> _Assigned task_: Look through the data below for the line with "the BaTeSe₃(011) surface", and transcribe it exactly together with each line after it up to and including the line with "the Zn₂Ti₃O₈(110) surface". Give nothing else.

> _Raw data_:
+ + + +

Crystal & Space group & System & Theory & Remark & Heat of solution from its element [eV] \\
\hline
RuO$_2$ & P4$_2$/mnm & single antimony impurity atom & DFT (r2SCAN) & it replaces Ru; with a chemical potential of -1.38 eV for the replaced atom & -2.53 \\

Calculated properties

- TlGd(001) [P4/mmm], terminated by half a layer of Gd over Tl: r2SCAN outward shift δz of outer Gd atoms with respect to mid-slab -0.47 Å
- orthorhombic SiSe2(110) [Ibam], terminated by Se over Se and 2 Si: r2SCAN+rVV10 outward shift δz of outer Se atoms with respect to mid-slab 0.03 Å
- Au3BaGe(001) [P4/nmm], terminated by half a layer of Ba over Au: r2SCAN outward shift δz of outer Ba atoms with respect to mid-slab -0.49 Å
- cubic MnSrO3(110), terminated by half a layer of O over SrMnO: r2SCAN+U outward shift δz of outer O atoms with respect to mid-slab -0.24 Å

Formula, Space group, System, Method, Al-site substitutional solution enthalpy of Fe [eV], Heat of solution of iron on the aluminum sublattice at the solubility limit [eV], Fe_Al defect relaxation volume ΔV_rel [Å^3]
Zr4AlC3 (zirconium aluminum carbide), "P63/mmc, No. 194", dilute Fe solute, DFT-LDA, 2.03, 2.28, -5.3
DFT results

| crystal | symmetry | case | theory | energy relative to the unstrained cell [meV/atom] | uniaxial stress, positive in tension [GPa] |
|---|---|---|---|---|---|
| SrCO3 | R3m | +0.75% uniaxial strain along [0001] | BEEF-vdW | 0.018 | 0.314 |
Computed values

r2SCAN+U gives Na₂FeIO₆ (P2₁/c) a maximum magnetic moment on an individual atom of 4.01 Bohr magnetons, a Js of 0.00 T and an energy advantage of parallel spin alignment over the best alternative arrangement of -36 meV per magnetic atom.
a study of an altermagnet's splitting in HSE06 (with r2SCAN's k-mesh correction) predicts that KCoO₂ (P4₁2₁2) (remark: from a coarse k-mesh) has an average altermagnetic spin splitting (HSE06) of 0.027 eV.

With DFT (LDA), we obtain for rhombohedral ordered CdSnS$_{0.5}$Se$_{1.5}$ (R3m, rhombohedral) (+2% equibiaxial strain in (10$\bar{1}$0), other strain components zero) an energy relative to the unstrained structure of 7.933 meV/atom and an average in-plane stress (tensile positive) of 2.800 GPa. Calculations on monoclinic ordered GaAs$_{0.5}$P$_{0.5}$ (Cm, monoclinic) (uniaxial [001] strain of +2%) with GFN1-xTB (tight binding) yield an atomic volume of 23.5 Å3/atom. Experiment gives unstrained W (Im-3m) a volume of 15.85 Å³/atom (diffraction). With EAM (force field), we obtain for wolfram (-0.75% biaxial strain parallel to (110)) an atomic volume of 15.3 Å3/atom. Calculations on rhombohedral ordered Sn$_{0.2}$Ge$_{0.4}$Si$_{0.4}$ (R3m, rhombohedral) (-2.4% biaxial strain parallel to (0001)) with DFT-PBE yield a unit-cell parameter a of 3.975 angstrom, a lattice parameter c of 51.94 angstrom, a mass density of 4.487 g cm⁻³, an average distance from each atom to its closest neighbor of 2.461 angstrom, a d$_{min}$(Sn–first shell) of 2.601 angstrom and a maximum distance from Sn to its first-shell neighbors of 2.755 angstrom.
Compound, Symmetry, Functional, Formation energy [eV per atom]
monoclinic MgRu3Sb3, "Pm, No. 6", r2SCAN+rVV10, -0.09
monoclinic GeWTe3, "P2/m, No. 10", r2SCAN+rVV10, 0.08
hexagonal Ac2PtBiSb, "P-6m2, No. 187", r2SCAN+D4, -1.24
monoclinic In2SnO4, "P21/c, No. 14", r2SCAN+rVV10, -1.73
monoclinic Na2OsF7, "C2/m, No. 12", r2SCAN, -2.37
monoclinic CoMnSe3, "C2/m, No. 12", r2SCAN+rVV10, -0.52
orthorhombic Cs2ZnOF2, "Cmcm, No. 63", r2SCAN, -2.29
monoclinic Al12W5O33, "C2/m, No. 12", r2SCAN, -2.87
monoclinic YBiIrSe5, "C2/m, No. 12", r2SCAN+rVV10, -0.87
rhombohedral Mn2SiC, "R-3m, No. 166", r2SCAN, -0.11
triclinic Sn2NbSiS6, "P1, No. 1", r2SCAN+rVV10, -0.75
hexagonal Ti13Ga3B20, "P-6m2, No. 187", r2SCAN, -1.01
monoclinic ZnScInSe4, "P21/c, No. 14", r2SCAN+rVV10, -1.18
orthorhombic SrGePN3, "Cmc21, No. 36", r2SCAN, -0.79
Zn2MnVN4, I-42m, r2SCAN, -0.53
Cu3NbO4, P63, r2SCAN, -1.40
Q: What does r²SCAN give for Mn₂Co₄Ga₂C (1 0 1) in I4/mmm (film 12.6 angstroms in thickness) (remark: doubtful)?
A: The specific surface energy is 1.97 J/m^2.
Calculated properties

Within LDA, Ge<sub>4</sub>S<sub>2</sub>SeTe (space group I-4m2) (remark: without LO-TO splitting) is found to have an ω<sub>max</sub>(Γ) of 192 1/cm.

{"compound": "PN₉S(011) surface", "space_group": "P2₁/c", "method": "r2SCAN+rVV10", "E_surf [J/m^2]": 0.11}
{"compound": "Fe₄CoSiB₂(114) surface", "space_group": "I4/mcm", "method": "r²SCAN", "E_surf [J/m^2]": 2.34}
{"compound": "Ni₅Ge₃(131) surface", "space_group": "C2/c", "system": "no spin", "method": "r²SCAN", "E_surf [J/m^2]": 1.47}
{"compound": "CaIn₂O₄(210) surface", "space_group": "Fd3̄m", "method": "r²SCAN", "remark": "may be polar", "E_surf [J/m^2]": 1.47}
{"compound": "BiScO4", "space_group": "P2/c", "system": "(110) surface", "method": "GGA-PBEsol", "remark": "may be polar", "E_surf [J/m^2]": 0.86}
{"compound": "M'-DyTaO₄(010) surface", "method": "r²SCAN", "E_surf [J/m^2]": 0.85}
{"compound": "CeAsS(211) surface", "space_group": "Pnma", "method": "r2SCAN+rVV10", "E_surf [J/m^2]": 0.83}
{"compound": "YAsTe₃(001) surface", "space_group": "P2₁/m", "method": "r2SCAN+rVV10", "E_surf [J/m^2]": 0.14}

Simulation summary

[HSE] o-hafnium oxide (space group Pca21, No. 29), Y_Hf-Mg_Hf complex (remark: the host may rearrange around Mg_Hf(0)): binding energy of the complex for Mg_Hf⁰ + Y_Hf⁻¹ → (Mg_Hf–Y_Hf)⁻¹ (energy cost of separating the pair) = 0.73 eV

First-principles data

compound  system  theory  remark  ΔEB(In 1s, initial state) with respect to the pristine-film In average [eV]  In 1s binding energy shift without final-state effects, relative to the same atom in the absence of the defect [eV]
a-InGaZnO4 at a low density of 5.24 g/cm³  In atom (bonded to 5 O; 3.77 Å from the defect) at interstitial H (charge -1; as H on metal; nearest metals In at 1.8 Å, In at 1.9 Å, Zn at 2.8 Å, Zn at 3.0 Å and Zn at 3.3 Å)  r2SCAN meta-GGA  not checked against measurements; a learned potential made the glass; usually not the lowest form at this charge; includes a lasting rearrangement of the glass; without the cell's charged background, about 0.2 eV higher per unit of positive charge; with the core hole its sign may differ  0.41  0.03
amorphous oxide with a metal composition of In:Ga:Zn = 2:1:1  In atom (neighbours O at 2.08, 2.15, 2.21, 2.21, 2.23 and 2.37 Å; nearest metal In at 3.04 Å; 2.6 Å from the defect) at interstitial H (charge +1; as a hydroxyl; nearest metals Ga at 2.5 Å, In at 2.6 Å, In at 2.6 Å, Zn at 2.8 Å and In at 2.9 Å)  r2SCAN meta-GGA  not checked against measurements; a learned potential made the glass; without the cell's charged background, about 0.2 eV higher per unit of positive charge; with the core hole its sign may differ  -0.14  -0.48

Crystal	Symmetry	Theory	Remark	Magnetic moment [μB per atom]
Li2CaSiO4	I-42m	DFT-r2SCAN	-	0.0
InGaSeS2	Cmc21	DFT-HSE06	-	0.0
CdSbP	I212121, No. 24	HSE06+D3	-	0.0
Tb3CuGeSe7	P63, No. 173	DFT-HSE06	4f moments left out	0.0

Measurements on SnCl2 (Pnma) find a band gap of 3.9 eV (300 K, diffuse reflectance). Calculations on cotunnite-type SnCl2 (Pnma) (on the r2SCAN+rVV10 structure) with CAM-B3LYP yield a calculated smallest valence-to-conduction band separation at the same k-point of 6.97 eV.
Calculations on Cu2ZnSnS4 (I-4, no. 82) (at the r²SCAN equilibrium geometry) with LC-ωPBE yield a calculated smallest valence-to-conduction band separation at the same k-point of 6.05 eV.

DFT results

Within r²SCAN+rVV10, the defect chalcopyrite HgAl₂Te₄(100) surface (Te termination above half a layer of Te and HgAl₂, from the bulk band edges) is found to have a conduction band minimum below the vacuum level of 4.5 eV.
Within r²SCAN+rVV10, the Ag₂InAlTe₄(110) surface (I4̄, tetragonal) (AgAlTe₂ termination above Te, from the bulk band edges) is found to have a conduction band minimum below the vacuum level of 4.3 eV.
the AlF₃(110) surface (Pm3̄m, cubic) (half a layer of F termination above AlF, from the bulk band edges) was studied in HSE, where its conduction band minimum below the vacuum level equals 4.1 eV.
Within HSE, the MnNbF₆(101) surface (P1̄, triclinic) (F termination above 2 F, from the bulk band edges) is found to have a conduction band minimum below the vacuum level of 3.9 eV.
Within r²SCAN, the baddeleyite-type TaON(001) surface (N termination above O, from the bulk band edges) is found to have a conduction band minimum below the vacuum level of 5.0 eV.
Within HSE, the (010) surface of orthorhombic CaZrO3 (Pnma) (ending in CaO over O, from the bulk band edges) is found to have a conduction band minimum below the vacuum level of 0.1 eV.
the Ba₅V₃O₁₂F apatite(101̄0) surface (BaO₂ termination above Ba₂O, from the bulk band edges) was studied in HSE, where its conduction band minimum below the vacuum level equals 0.9 eV.
Within HSE, the α-BaZn₂As₂(001) surface (Pnma, orthorhombic) (Ba termination above As, from the bulk band edges) is found to have a conduction band minimum below the vacuum level of 2.4 eV.
Within r²SCAN+rVV10, the Ca₆Sb₃P(101̄) surface (P2₁/c, monoclinic) (Ca termination above Ca and Ca, from the bulk band edges) is found to have a conduction band minimum below the vacuum level of 2.4 eV.
Within HSE, the Ca₃Cu₂Zn₂P₄(011̄3) surface (P3̄m1, trigonal) (Zn termination above P, from the bulk band edges) is found to have a conduction band minimum below the vacuum level of 2.8 eV.
Within HSE, the B₆P(101̄1) surface (R3̄m, rhombohedral) (P termination above B, from the bulk band edges) is found to have a conduction band minimum below the vacuum level of 3.9 eV.
the Ag₂SeO₄(111) surface (Fddd, orthorhombic) (Ag termination above O, from the bulk band edges) was studied in r²SCAN, where its conduction band minimum below the vacuum level equals 5.1 eV.
the BaTeSe₃(011) surface (Pnma, orthorhombic) (Se termination above Ba, from the bulk band edges) was studied in HSE, where its conduction band minimum below the vacuum level equals 3.2 eV.
the Na₃AlS₃(102̄) surface (P2₁/c, monoclinic) (Na termination above Na, from the bulk band edges) was studied in r²SCAN, where its conduction band minimum below the vacuum level equals 0.9 eV.
the Zn₂Ti₃O₈(110) surface (C2/m, monoclinic) (O termination above O and Zn, from the bulk band edges) was studied in HSE, where its conduction band minimum below the vacuum level equals 3.7 eV.
the LiSrP₃O₉(001) surface (P1̄, triclinic) (O termination above P, O, O and 2 O, from the bulk band edges) was studied in HSE, where its conduction band minimum below the vacuum level equals 3.2 eV.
First-principles data

crystal; symmetry; case; theory; solution energy of Cu [eV]; Cu dissolution enthalpy under solute-saturated conditions [eV]; relaxation volume of the Cu solute [Å3]; enthalpy of solution at saturation relative to that from the pure element [eV]
AlTi7N8; Fm-3m; dilute solid solution of copper; r²SCAN; 0.59; 0.59; 2.5; 0.00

+ + + +

> _Result of the exercise_:
the BaTeSe₃(011) surface (Pnma, orthorhombic) (Se termination above Ba, from the bulk band edges) was studied in HSE, where its conduction band minimum below the vacuum level equals 3.2 eV.
the Na₃AlS₃(102̄) surface (P2₁/c, monoclinic) (Na termination above Na, from the bulk band edges) was studied in r²SCAN, where its conduction band minimum below the vacuum level equals 0.9 eV.
the Zn₂Ti₃O₈(110) surface (C2/m, monoclinic) (O termination above O and Zn, from the bulk band edges) was studied in HSE, where its conduction band minimum below the vacuum level equals 3.7 eV.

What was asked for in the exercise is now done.